_To do_.
Copy out each line containing "reciprocal" from the entries below.

BEGIN Information shown

Computed values

Mg₂SnGeN₄ [Pc, no. 7], +2% axial strain in the [001] direction by GLLB-SC → computed band gap 3.4 eV
ZrTa₄C₅ (zirconium tantalum carbide) [R3̄m, no. 166], -2% equibiaxial strain in (0001) by SevenNet-l3i5 (machine-learned potential) → volume per atom 11 A^3/atom
tetragonal PbTiO₃ by LDA → volume per atom 12 A^3/atom; vs measured: volume 12.66 Å³/atom (90 K, diffraction)
TiPS₃ [R3̄, no. 148], -2% equibiaxial strain in (0001) by LDA → electronic DOS in a window of about ±0.2 eV centered on the Fermi energy 0.573 states/eV per atom, maximum site-projected spin moment 0.000 μ_B
CuAg₃O₂ (copper silver oxide) [R3̄m, no. 166] by r²SCAN+D3(BJ)-ATM → formation enthalpy -0.2 eV atom⁻¹
HgI [F-43m] by rSCAN (remark: doubtful: it includes the strain energy of another functional's geometry) → relative energy vs. the I4/mmm polymorph 358.5 meV/atom
NaAsNCl [R3m, no. 160] by PBEsol → reciprocal of the direction-averaged inverse hole effective mass 0.669 mₑ
In2Ga3AlN6 [Cm], +1.5% biaxial strain in the (100) plane by GFN1-xTB (tight binding) → volume per atom 14 A^3/atom
ZnSiO₃ [C2/m, no. 12], -2.25% axial strain in the [010] direction by AM05 (remark: doubtful) → reciprocal of the direction-averaged inverse hole effective mass 1.222 mₑ
Ga3As2Sb [I-4m2], on the lattice of Al3As2Sb by r2SCAN → computed band gap 0.4 eV
TaMoPt₄Si₆ (tantalum molybdenum platinum silicide) [Pm, no. 6], +1.6% axial strain in the [001] direction by PBE → electronic DOS in a window of about ±0.4 eV centered on the Fermi energy 0.242 states/eV per atom, E(ε) − E(0) 2.877 meV/atom, uniaxial stress (+ tensile, − compressive) 3.705 GPa
ordered Sn₁.₅Si₁.₅N₄ [P6̄, no. 174] by PBEsol (remark: doubtful) → reciprocal of the direction-averaged inverse hole effective mass 1.478 mₑ
Pb₅CdTe₆ (lead cadmium telluride) [C2/m, no. 12], +2% axial strain in the [100] direction by PET-MAD-S 1.6 (machine-learned potential) → E(ε) − E(0) 1.587 meV/atom, uniaxial stress (+ tensile, − compressive) 0.758 GPa
Pt4SiGe3 [Pm], +1% biaxial strain in the (100) plane by PBEsol → electronic DOS in a window of about ±0.2 eV centered on the Fermi energy 0.258 states/eV per atom, E(ε) − E(0) 2.141 meV/atom, mean in-plane normal stress in the tension-positive convention 2.218 GPa
InAsO₄ [Cmmm, no. 65] by PBEsol0 → computed lowest direct bandgap 2.585 eV
IrPdSi₂ (iridium palladium silicide) [Pmm2, no. 25] by PBEsol → polycrystalline transverse sound velocity 2.815 km s⁻¹, elastic Debye temperature θ_D 392.9 K
PdAu₄Cu₃Sn₄ intermetallic [C2/m, no. 12], -3.6% axial strain in the [001] direction by r²SCAN+SOC → electronic DOS in a window of about ±0.4 eV centered on the Fermi energy 0.319 states/eV per atom
ordered Sc₀.₂₅Al₀.₇₅N [Pm3̄m, no. 221], at 12 gigapascals by r2SCAN → volume per atom 9 A^3/atom
2H-CuGaO2 [P63/mmc], +1.6% biaxial strain in the (0001) plane by LDA (remark: without LO-TO splitting) → highest-frequency Γ mode without LO–TO splitting 782 cm^-1; vs measured: unstrained CuGaO2 (rhombohedral delafossite, R-3m): highest zone-centre phonon 729 cm⁻¹ (Raman spectroscopy)
CaBi₂SnO₆ (calcium bismuth tin oxide) [R3̄, no. 148], +1.5% equibiaxial strain in (0001), other strain components zero by SCAN (remark: doubtful) → electron effective mass m* 0.58 mₑ
HfSnO4 [Cmmm] by PBE0@PBE → computed band gap 4.9 eV
SnO2 [I-42d] by PBE+D3 → formation enthalpy -1.2 eV atom⁻¹; vs measured: SnO2 (rutile, P42/mnm): formation enthalpy -138.8 kcal/mol
GaAlNP [Pmm2, no. 25], +1% equibiaxial strain in (001) by SevenNet-l3i5 (machine-learned potential) → E(ε) − E(0) 0.856 meV/atom, mean in-plane normal stress in the tension-positive convention 0.896 GPa
NiAl intermetallic [P2₁3, no. 198] by PBE → a-axis lattice constant 4.626 angstrom, mass density 5.747 g cm⁻³, average nearest-neighbor distance ⟨d_NN⟩ 2.415 angstrom, d_min(Ni–any atom) 2.415 angstrom; vs measured: NiAl (Pm-3m): density 5.86 g/cm³
PbTi₂SnO₆ (lead titanium tin oxide) [P4/mmm, no. 123], at 1.5 gigapascals by PBE+U → reciprocal of the direction-averaged inverse hole effective mass 0.398 mₑ
SnPb₂Si₃Ge₆ [P31m, no. 157], -2.4% equibiaxial strain in (0001) by r2SCAN → perpendicular strain ε_⊥ along the (0001) normal 0.836 %
cubic perovskite SrCoO₃, -2.4% equibiaxial strain in (001) by LDA → electronic DOS in a window of about ±0.2 eV centered on the Fermi energy 0.672 states/eV per atom, degree of spin polarisation around E_F -74.32 %, maximum site-projected spin moment 1.785 μ_B; vs measured: SrCoO3 (cubic perovskite, Pm-3m): ordered moment 2.5 μB (single crystal, for Co, high-pressure synthesis)
La₂TiFeO₆ (lanthanum titanium iron oxide) [P4/mmm, no. 123], at 5 gigapascals by MACE-MPA-0 (machine-learned potential) → volume per atom 12 A^3/atom
In5P4As [R3m], -3% biaxial strain in the (0001) plane by PBE (remark: doubtful: the gap is so narrow that the bands may be crossed or inverted) → computed band gap 0.1 eV
SnGe₂Te₃ [I4/mmm, no. 139], at 3 gigapascals by PBEsol → a-axis lattice constant 4.201 angstrom, lattice constant c 17.75 angstrom, mass density 6.856 g cm⁻³, average nearest-neighbor distance ⟨d_NN⟩ 2.897 angstrom, minimum first-shell coordination distance d_min of Te 2.860 angstrom, longest Te bond length in the first coordination shell 3.042 angstrom
Ba2LaTaO6 [C2/m], -2% biaxial strain in the (001) plane by PBE → computed lowest direct bandgap 3.822 eV
CdCl₂ (cadmium chloride) [R3̄m, no. 166], -1% axial strain in the [112̄0] direction by PBE+D3(BJ) → total (electronic + ionic) dielectric constant 7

END Information shown

_Answer area_.
NaAsNCl [R3m, no. 160] by PBEsol → reciprocal of the direction-averaged inverse hole effective mass 0.669 mₑ
ZnSiO₃ [C2/m, no. 12], -2.25% axial strain in the [010] direction by AM05 (remark: doubtful) → reciprocal of the direction-averaged inverse hole effective mass 1.222 mₑ
ordered Sn₁.₅Si₁.₅N₄ [P6̄, no. 174] by PBEsol (remark: doubtful) → reciprocal of the direction-averaged inverse hole effective mass 1.478 mₑ
PbTi₂SnO₆ (lead titanium tin oxide) [P4/mmm, no. 123], at 1.5 gigapascals by PBE+U → reciprocal of the direction-averaged inverse hole effective mass 0.398 mₑ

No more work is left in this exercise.